WHAT YOU WILL DO: Print, in exact form, the lines below from the one containing "7.02 Å (PbFCl" through the one containing "5.565 Å (293", and omit all others.

Stored items from a collection
{"formula": "cubic ThO2", "measured": "a = 5.59 Å (cubic)", "xc": "r2SCAN meta-GGA", "lattice constant a [Å]": 5.603}
{"formula": "delafossite CuInO2", "sg": "No. 166", "measured": "a = 3.29, c = 17.39 Å (3-layer polytype, powder)", "xc": "rev-vdW-DF2", "lattice constant a [Å]": 3.329, "lattice constant c [Å]": 17.442}
{"formula": "orthorhombic BiTaO4", "measured": "a = 5.638, b = 11.773, c = 4.961 Å (diffraction, on the paper's own axes)", "xc": "rev-vdW-DF2", "lattice constant a [Å]": 5.687, "lattice constant b [Å]": 11.805, "lattice constant c [Å]": 4.997}
{"formula": "anduoite (RuAs2)", "measured": "a = 5.41, b = 6.17 Å (on the paper's own axes)", "xc": "r2SCAN+rVV10", "lattice constant a [Å]": 5.424, "lattice constant b [Å]": 6.186, "lattice constant c [Å]": 2.988}
{"formula": "spinel CdCr2O4", "measured": "a = 8.589 Å (cubic spinel, single crystal, 10 K, x-ray diffraction)", "xc": "DFT (PBE)", "lattice constant a [Å]": 8.673}
{"formula": "ThOSe", "sg": "P4/nmm", "measured": "a = 4.04, c = 7.02 Å (PbFCl type)", "xc": "LAK", "lattice constant a [Å]": 4.074, "lattice constant c [Å]": 7.210}
{"formula": "monoclinic Cr1 F2", "sg": "No. 14", "measured": "a = 3.513, b = 4.713, c = 5.565 Å (293 K, powder XRD, on the paper's own axes)", "xc": "PBE0", "lattice constant a [Å]": 3.591, "lattice constant b [Å]": 4.725, "lattice constant c [Å]": 5.537, "cell angle β [degrees]": 121.50}
{"formula": "spinel CdIn2S4", "measured": "a = 10.819 Å (spinel)", "xc": "HSE06+D3", "lattice constant a [Å]": 10.775}
{"formula": "monoclinic Bi7 F11 O5", "sg": "No. 5", "measured": "a = 13.524, b = 5.529, c = 9.189 Å (293 K, powder X-ray diffraction, on the paper's own axes)", "xc": "HSE06+D3", "lattice constant a [Å]": 13.448, "lattice constant b [Å]": 5.482, "lattice constant c [Å]": 9.111, "cell angle β [degrees]": 95.78}
{"formula": "rhombohedral LiNbO3", "sg": "No. 161", "measured": "a = 5.147, c = 13.862 Å (hexagonal)", "xc": "r2SCAN+D4", "lattice constant a [Å]": 5.121, "lattice constant c [Å]": 13.851}
{"formula": "TbVO4", "sg": "I41/amd", "measured": "a = 7.183, c = 6.331 Å (tetragonal zircon, diffraction)", "xc": "BEEF-vdW", "lattice constant a [Å]": 7.251, "lattice constant c [Å]": 6.361}
{"formula": "NaCl-type SnTe", "measured": "a = 6.298 Å (cubic)", "xc": "HSE06+D3", "lattice constant a [Å]": 6.235}
{"formula": "Cs2HgSn3S8", "sg": "P212121", "measured": "a = 7.667, b = 12.341, c = 17.901 Å (293 K, diffraction, on the paper's own axes)", "xc": "rVV10", "lattice constant a [Å]": 7.726, "lattice constant b [Å]": 12.128, "lattice constant c [Å]": 18.226}
{"formula": "yellow InCl", "measured": "a = 12.37 Å (cubic)", "xc": "vdW-DF-cx", "lattice constant a [Å]": 12.122}
{"formula": "LaOs2", "sg": "P63/mmc", "measured": "a = 5.419, c = 9.083 Å (MgZn2 type (C14))", "xc": "r2SCAN meta-GGA", "lattice constant a [Å]": 5.344, "lattice constant c [Å]": 9.326}
{"formula": "orthorhombic Se5 Th2", "sg": "No. 60", "measured": "a = 7.922, b = 10.716, c = 7.938 Å (diffraction, on the paper's own axes)", "xc": "r2SCAN meta-GGA", "lattice constant a [Å]": 8.029, "lattice constant b [Å]": 10.722, "lattice constant c [Å]": 8.041}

SOLUTION BELOW:
{"formula": "ThOSe", "sg": "P4/nmm", "measured": "a = 4.04, c = 7.02 Å (PbFCl type)", "xc": "LAK", "lattice constant a [Å]": 4.074, "lattice constant c [Å]": 7.210}
{"formula": "monoclinic Cr1 F2", "sg": "No. 14", "measured": "a = 3.513, b = 4.713, c = 5.565 Å (293 K, powder XRD, on the paper's own axes)", "xc": "PBE0", "lattice constant a [Å]": 3.591, "lattice constant b [Å]": 4.725, "lattice constant c [Å]": 5.537, "cell angle β [degrees]": 121.50}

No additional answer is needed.